__Exercise goal__:
Retype, word for word, every line from the one holding "2.421 -4.8382 2.8013" through the one holding "Si -0.01 0.011 -2.333" in the entries below, both included, and only those lines.

--------

Relaxed structures: CdZnSi2O6

A uniaxial stress strained CdZnSi2O6 along [1-100]. Positive strain is tensile. The atoms and the rest of the lattice relaxed, so that the only stress is the imposed one.

CdZnSi2O6 (R3), +1% uniaxial strain along [1-100], relaxed in PBEsol (Quantum ESPRESSO):
10
Lattice="-1.4281 2.421 -4.8382 2.8013 0.0126 -4.8159 -1.428 -2.3955 -4.8255" pbc="T T T"
Si -0.051 0.031 -12.135
Zn -0.02 0.027 -9.036
O -1.588 0.938 -8.267
O 1.564 0.893 -8.253
O -0.052 -1.769 -8.249
O 1.651 -0.971 -6.251
O -1.744 -0.916 -6.262
O 0 1.944 -6.273
Cd -0.03 0.009 -5.327
Si -0.004 0.004 -2.345

CdZnSi2O6 (R3), +2% uniaxial strain along [1-100], relaxed in PBEsol (Quantum ESPRESSO):
10
Lattice="-1.4591 2.4233 -4.8396 2.8123 0.0239 -4.7965 -1.4588 -2.3749 -4.8155" pbc="T T T"
Si -0.098 0.059 -12.111
Zn -0.039 0.053 -9.013
O -1.628 0.953 -8.262
O -0.076 -1.741 -8.227
O 1.558 0.908 -8.235
O -1.794 -0.893 -6.251
O -0.029 1.95 -6.269
O 1.643 -0.95 -6.228
Cd -0.058 0.015 -5.322
Si -0.008 0.008 -2.339

CdZnSi2O6 (R3), +3% uniaxial strain along [1-100], relaxed in PBEsol (Quantum ESPRESSO):
10
Lattice="-1.4884 2.4246 -4.8399 2.8252 0.0336 -4.778 -1.4875 -2.3558 -4.8057" pbc="T T T"
Si -0.14 0.084 -12.088
Zn -0.056 0.076 -8.992
O -1.665 0.966 -8.256
O -0.097 -1.715 -8.206
O 1.554 0.921 -8.218
O -0.055 1.954 -6.263
O -1.839 -0.873 -6.239
O 1.638 -0.931 -6.206
Cd -0.082 0.018 -5.317
Si -0.01 0.011 -2.333

CdZnSi2O6 (R3), +3% uniaxial strain along [1-100], other dimensions held, relaxed in PBEsol (Quantum ESPRESSO):
10
Lattice="-1.4377 2.4176 -4.8365 2.8754 0 -4.8365 -1.4377 -2.4176 -4.8365" pbc="T T T"
Si -0.009 -0.005 -12.155
Zn 0.011 0.024 -8.968
O -0.027 -1.798 -8.279
O -1.596 0.932 -8.28
O 1.629 0.888 -8.285
O 1.707 -0.992 -6.29
O -1.742 -0.941 -6.291
O 0.028 1.921 -6.297
Cd -0.008 -0.025 -5.35
Si 0.007 -0.004 -2.352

--------

__Response box__:
Lattice="-1.4281 2.421 -4.8382 2.8013 0.0126 -4.8159 -1.428 -2.3955 -4.8255" pbc="T T T"
Si -0.051 0.031 -12.135
Zn -0.02 0.027 -9.036
O -1.588 0.938 -8.267
O 1.564 0.893 -8.253
O -0.052 -1.769 -8.249
O 1.651 -0.971 -6.251
O -1.744 -0.916 -6.262
O 0 1.944 -6.273
Cd -0.03 0.009 -5.327
Si -0.004 0.004 -2.345

CdZnSi2O6 (R3), +2% uniaxial strain along [1-100], relaxed in PBEsol (Quantum ESPRESSO):
10
Lattice="-1.4591 2.4233 -4.8396 2.8123 0.0239 -4.7965 -1.4588 -2.3749 -4.8155" pbc="T T T"
Si -0.098 0.059 -12.111
Zn -0.039 0.053 -9.013
O -1.628 0.953 -8.262
O -0.076 -1.741 -8.227
O 1.558 0.908 -8.235
O -1.794 -0.893 -6.251
O -0.029 1.95 -6.269
O 1.643 -0.95 -6.228
Cd -0.058 0.015 -5.322
Si -0.008 0.008 -2.339

CdZnSi2O6 (R3), +3% uniaxial strain along [1-100], relaxed in PBEsol (Quantum ESPRESSO):
10
Lattice="-1.4884 2.4246 -4.8399 2.8252 0.0336 -4.778 -1.4875 -2.3558 -4.8057" pbc="T T T"
Si -0.14 0.084 -12.088
Zn -0.056 0.076 -8.992
O -1.665 0.966 -8.256
O -0.097 -1.715 -8.206
O 1.554 0.921 -8.218
O -0.055 1.954 -6.263
O -1.839 -0.873 -6.239
O 1.638 -0.931 -6.206
Cd -0.082 0.018 -5.317
Si -0.01 0.011 -2.333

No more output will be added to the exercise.